Video - I've written about it here before in the context of avoiding overproduction.  And I've also covered the importance of providing marketing content across channels to satisfy buyers with various preferences (not everyone just wants to read whitepapers like you do!)  I've even touched on the challenge facing middle aged B2B manufacturing company execs trying to empathize with the millennial engineers that they need to sell to.  Well, tying all those points together is a recent article from WARC.  

"Online video key to reach millennials"

screams the headline

But sadly many companies miss this opportunity because online video gets lumped together with other less valuable bits of marketing tech.
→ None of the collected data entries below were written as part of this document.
# Predictions of a model fitted to DFT for real and hypothetical materials

Within ML-r²SCAN, a neutral missing O atom in Ba3Ti3O6(GaO3)2 (P-62m) (O-rich limit) is found to have a formation energy of 4.09 eV. A neutral missing Sr atom in BaSrPt (R3m) (Sr-rich limit) was studied in ML-r²SCAN, where its formation energy equals 2.11 eV. Within ML-r²SCAN, a neutral missing N atom in In2MoN2 (P6_3/mmc) (N-rich limit) is found to have a formation energy of 1.37 eV. A neutral O vacancy in K2ZrTeO6 (R3) (O-rich) was studied in ML-HSE06, where its formation energy equals 2.79 eV. A neutral missing Cr atom in CrFe2CuAl4 (R-3m) (Cr-rich limit) was studied in ML-r²SCAN, where its formation energy equals 0.42 eV. Within ML-r²SCAN, a neutral missing Ba atom in Ba3Ag9Al2 (Immm) (Ba-rich limit) is found to have a formation energy of 2.35 eV. Within ML-r2SCAN+rVV10, a neutral missing Zr atom in HfZrGaBTe2 (P4/nmm) (Zr-rich limit) is found to have a formation energy of 5.22 eV. A neutral Ag vacancy in YAgCdP2 (P3m1) (Ag-rich) was studied in ML-r²SCAN, where its formation energy equals 0.33 eV.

# Estimates from a network trained on simulations for possibly hypothetical materials (not first-principles results)

AgNiScF6 [I-4] was studied in ML-r²SCAN (remark: without LO-TO splitting), where its highest Γ-point phonon frequency equals 514 1/cm. Within ML-r²SCAN, C2H9Cl2NNiO4 [#4] (remark: without LO-TO splitting) is found to have a highest Γ-point phonon frequency of 3653 1/cm. Within ML-r²SCAN, Al2GeO5 [#187] (remark: without LO-TO splitting) is found to have a highest Γ-point phonon frequency of 940 1/cm. Sr2Pd2Al [C2/c] was studied in ML-r²SCAN (remark: without LO-TO splitting), where its highest Γ-point phonon frequency equals 270 1/cm. Within ML-r2SCAN+U, K2MnSn3O8 [#129] (remark: without LO-TO splitting) is found to have a highest Γ-point phonon frequency of 730 1/cm. Ba3Sn3PdO7 [#144] was studied in ML-r²SCAN (remark: without LO-TO splitting), where its highest Γ-point phonon frequency equals 668 1/cm. Nd2MgHfO6 [#14] was studied in ML-HSE (remark: without LO-TO splitting), where its highest Γ-point phonon frequency equals 692 1/cm. Within ML-r²SCAN, AlBSe3 [Cc] (remark: without LO-TO splitting) is found to have a highest Γ-point phonon frequency of 656 1/cm.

Neural-network predictions

| Compound | Symmetry | System | Functional | Ionization potential [eV] |
|---|---|---|---|---|
| HgS4W | Cmm2, no. 35 | (0 1 0) slab, from the bulk band edges | ML-hybrid DFT (HSE06) | 6.2 |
Compound, Method, Remark, Unrelaxed interfacial separation energy per unit area [J m-2]
crystalline HfAlN2 on amorphous Al2O3, ML-r²SCAN, a learned potential made the glass, 2.59
"Nb3Ca on a-Al2O3, with 2 O/nm² at the interface", ML-r²SCAN, a learned potential made the glass, 2.65
"crystalline Hf3ScN4 on a-ZrO2, with 2 O/nm² at the interface", ML-r²SCAN, a learned potential made the glass, 4.66
BaZr on a-SiO2, ML-r²SCAN, a learned potential made the glass, 2.57
crystalline WMoC2 on a-ZrO2, ML-r²SCAN, a learned potential made the glass, 1.55
largely disordered La3Ru on a-ZrO2, ML-r²SCAN, a learned potential made the glass, 4.20
CaNb on amorphous Al2O3, ML-r²SCAN, a learned potential made the glass, 2.63
"largely disordered AuTl on a-Al2O3, with 7 O/nm² at the interface", ML-r²SCAN, a learned potential made the glass, 2.15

The ML-estimated total thermal conductivity of the yttrium aluminum selenide Y3Al5Se12 is 1.30 W/mK at ambient temperature.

# Estimates from a network trained on simulations (not first-principles results)

[ML-HSE06] Al₂O₆Zn₃ [Pnnm, No. 58]: predicted band gap = 3.97 eV
[ML-HSE06] ErFeO₅RaSr [P4/nmm, No. 129] (remark: 4f levels left out): predicted band gap = 3.74 eV
[ML-HSE06] O₂Sc₃SrY₂Zr [P4/mmm, No. 123]: predicted band gap = 0.00 eV
[ML-HSE06] Na₃RbTl [Cmmm, No. 65]: predicted band gap = 0.00 eV
[ML-HSE06] Y2O2Se [C2/c]: predicted band gap = 3.54 eV
[ML-HSE06] Cl₆K₄Mn [I4/mcm, No. 140]: predicted band gap = 5.59 eV
[ML-DD-r2SCANH with spin-orbit coupling] LiAc4AgO8 [C2]: predicted band gap = 2.49 eV
[ML-HSE06] Ni3PS3 [I4132]: predicted band gap = 0.00 eV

# ML estimates

Formula; Space group; Functional; Cohesive energy including spin-orbit coupling [eV atom⁻¹]
V₅Ge₃O; P6₃/mcm; ML-DFT (r2SCAN); 4.84
Co₅OAu₄; Pmmm; ML-DFT (r2SCAN); 4.06
W₃Sn₂S₄; P6̄m2; ML-r2SCAN+rVV10; 5.21
hafnium tetrafluoride; I4/mmm; ML-r2SCAN+rVV10; 6.02
Sc8Zn2Ga2Pd5Pt4; P63/mmc; ML-DFT (r2SCAN); 4.87
Rb₃WO₄F; Pnma; ML-DFT (r2SCAN); 4.96
Cr2NiPd12Pt; Cmcm; ML-DFT (r2SCAN); 4.22
IrAu₂Li₈; Immm; ML-DFT (r2SCAN); 2.75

Adobe Content Marketing Institute report on webinars for B2B MarketingWebinars - It's amazing how often someone says "I would never waste an hour sitting through one of those things!  Don't tell me people really watch those."  (Normally while they caress their blackberry.....)
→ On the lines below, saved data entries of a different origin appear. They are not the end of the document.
Output of a DFT surrogate for possibly hypothetical materials.

With ML-r²SCAN+rVV10, we obtain for AcO$_2$Br (Cmcm) a hole mass of 1.66 m_e.
With ML-r²SCAN+rVV10, we obtain for C16H14INS (P-1) an estimated band gap of 2.71 eV.
With ML-HSE06+SOC, we obtain for the In$_{0.1875}$Ga$_{0.8125}$As$_{0.625}$P$_{0.375}$/Ga$_{0.875}$In$_{0.125}$As heterojunction, coherently strained to (001)-oriented Si$_{0.75}$Ge$_{0.25}$ (remark: this method failed a lab check) a hole barrier from the first layer into the second of -0.19 eV.
With ML-r²SCAN+rVV10, we obtain for a Ta$_4$AlC$_3$(0001)/CdTe(100) junction (remark: this method failed a lab check) a work of separation of 2.25 J/m².
Calculations on a vacancy on the silicon sublattice in Ca$_3$Si$_8$P$_{14}$ (P2$_1$/c) with ML-HSE06 (remark: further charges may be stable) yield a transition level above valence band (+1/0) of 0.16 eV.
With an ML model of a dielectric-dependent hybrid+SOC, we obtain for the β-Ga$_{0.75}$Al$_{1.25}$O$_3$/β-Al$_{0.25}$In$_{0.25}$Ga$_{1.5}$O$_3$ heterojunction, coherently strained to ($\bar{2}$01)-oriented β-AlGaO$_3$ (remark: this method failed a lab check) a hole barrier from the first layer into the second of -0.48 eV.
Calculations on BaO$_2$Cl (P$\bar{4}$m2) with ML-r2SCAN yield a static permittivity of 9.2.
Calculations on chlorine on the sulfur site in PTlS$_3$ (Pnma) with ML-HSE06 (remark: further charges may be stable) yield a transition level above valence band (+1/0) of 1.48 eV.
With ML-r2SCAN, we obtain for IrPdNp (Imma) an energy of formation of -0.65 eV/atom.
With ML-HSE06+SOC, we obtain for the InP/In$_{0.3125}$Al$_{0.6875}$As$_{0.875}$P$_{0.125}$ heterojunction, coherently strained to (001)-oriented InP (remark: this method failed a lab check) an electron barrier from the first layer into the second of 0.52 eV.
With ML-HSE06, we obtain for a-Si$_{0.55}$Ta$_{0.33}$Al$_{0.12}$O$_{2.1}$ (remark: a learned potential made the glass) an estimated gap with tail states of 4.99 eV.
Calculations on a (110) slab of Ni$_2$SrAs$_2$ (I4/mmm) with an ML model of the study of adsorption in HSE06 (starting from r²SCAN+rVV10's structures) yield an adsorption energy of S by HSE06 of -1.11 eV.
Estimates, from a fitted model

Columns: ML-estimated melting point [kelvin]; ML-estimated θ_D [K]; ML-estimated formation enthalpy [eV/atom]; ML-estimated shear modulus [GPa]
PrAlCd, 1283, 274, -0.46, 38.2
Cs3NdAl2I12, 757, 99.5, -1.4, 4.81
As<sub>2</sub>O<sub>7</sub>Ti<sub>2</sub>, 1061, 377, -2.4, 31.9
Cs<sub>0.32</sub>Rb<sub>1.68</sub>TeBr<sub>6</sub>, 948, 128, -1.2, 7.0
As<sub>2</sub>SO<sub>3</sub>F<sub>8</sub>, 319, 198, -1.9, 6.8
Rb<sub>3</sub>Ho<sub>3</sub>W<sub>2</sub>Se<sub>2</sub>S<sub>8</sub>, 1515, 202, -1.6, 20.9
ZnF<sub>3</sub>, 741, 347, -2.1, 25.8
AuPb, 723, 124, -0.11, 17.7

ML-DFT (r2SCAN) predicts that amorphous Si82P15B3 oxide (remark: a learned potential made the glass) has a static relative permittivity ε_r of 3.93. ML-DFT (r2SCAN) gives amorphous tantalum bismuth oxide (Bi/(Ta+Bi) = 0.38) (remark: a learned potential made the glass) a static relative permittivity ε_r of 24.0. ML-DFT (r2SCAN) gives amorphous AlBON (26 at.% Al, 21.2 at.% B, 16.9 at.% O and 35.9 at.% N) (remark: a learned potential made the glass) a static relative permittivity ε_r of 8.3. ML-DFT (r2SCAN) predicts that amorphous aluminum germanium zirconium oxide (Ge/(Al+Ge+Zr) = 0.33, Zr/(Al+Ge+Zr) = 0.29) (remark: a learned potential made the glass) has a static relative permittivity ε_r of 11.9. ML-DFT (r2SCAN) gives amorphous silicon tantalum lanthanum oxide (Ta/(Si+Ta+La) = 0.21, La/(Si+Ta+La) = 0.18) (remark: a learned potential made the glass) a static relative permittivity ε_r of 8.9. ML-DFT (r2SCAN) gives amorphous BaNbON (23 at.% Ba, 18.1 at.% Nb, 40 at.% O and 18.8 at.% N) (remark: a learned potential made the glass) a static relative permittivity ε_r of 15.8. ML-DFT (r2SCAN) gives amorphous Se-Ge-Sb (18 at.% Ge and 12 at.% Sb, balance Se) (remark: a learned potential made the glass) a static relative permittivity ε_r of 11.4. ML-DFT (r2SCAN) gives amorphous Se-Hf-Ga (23 at.% Hf and 5 at.% Ga, balance Se) (remark: a learned potential made the glass) a static relative permittivity ε_r of 15.1.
Output of a DFT surrogate

[ML-HSE06 hybrid DFT] Br2 Mn1 O6(113) slab (P2_1/m, monoclinic), from the bulk band edges: ionization energy = 8.30 eV
[ML-HSE06 hybrid DFT] Ga2 Ge2 O7(010) slab (P2_1/c, monoclinic), from the bulk band edges: ionization energy = 9.17 eV
[ML-HSE06 hybrid DFT] Sr3Sn2O7 (Cmc21), (100) surface, from the bulk band edges: ionization energy = 5.35 eV
[ML-HSE06 hybrid DFT] Ge1 H2 Mn1 O3(210) slab (Pna2_1, orthorhombic), from the bulk band edges: ionization energy = 6.44 eV
[ML-r2SCAN meta-GGA] Ba3 Hf2 O7(001) slab (I4/mmm, tetragonal), from the bulk band edges: ionization energy = 3.97 eV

But guess what - people do sit through them.  And they value them!

In fact, a recent study conducted by Adobe and the Content Marketing Institute finds that webinars offer enormous value (and growing - for those that engage expertly and creatively.)
"Overall, the survey results pointed to a very clear trend: Content marketers who are finding success with webinars are broadening the scope of how they use them and are applying them across the full spectrum of the buyer’s journey."

Discerning the inane from the valuable

How can companies leverage the technology that works without wasting resources on the absurd?  That's part of the role of good partners.  Capable marketing advisors who have owned businesses, have deep experience in B2B manufacturing, and have extensive experience selling to the right buyers will survey and monitor evolving tech.  They'll intuitively recognize tools that can be productively used while avoiding the gimmicks.

And they'll design the manufacturing companies' B2B marketing programs to integrate those tools where appropriate.

Put a different way, as the owner of a manufacturing business you don't have to worry about technology!  Your choices are simpler:
  1. Growth or stagnation
  2. If growth, then marketing with Outside Expertise or a DiY program
  3. If outside expertise, then B2B business people or marketing agencies amped up on technology
Seems like a straightforward choice, don't you think?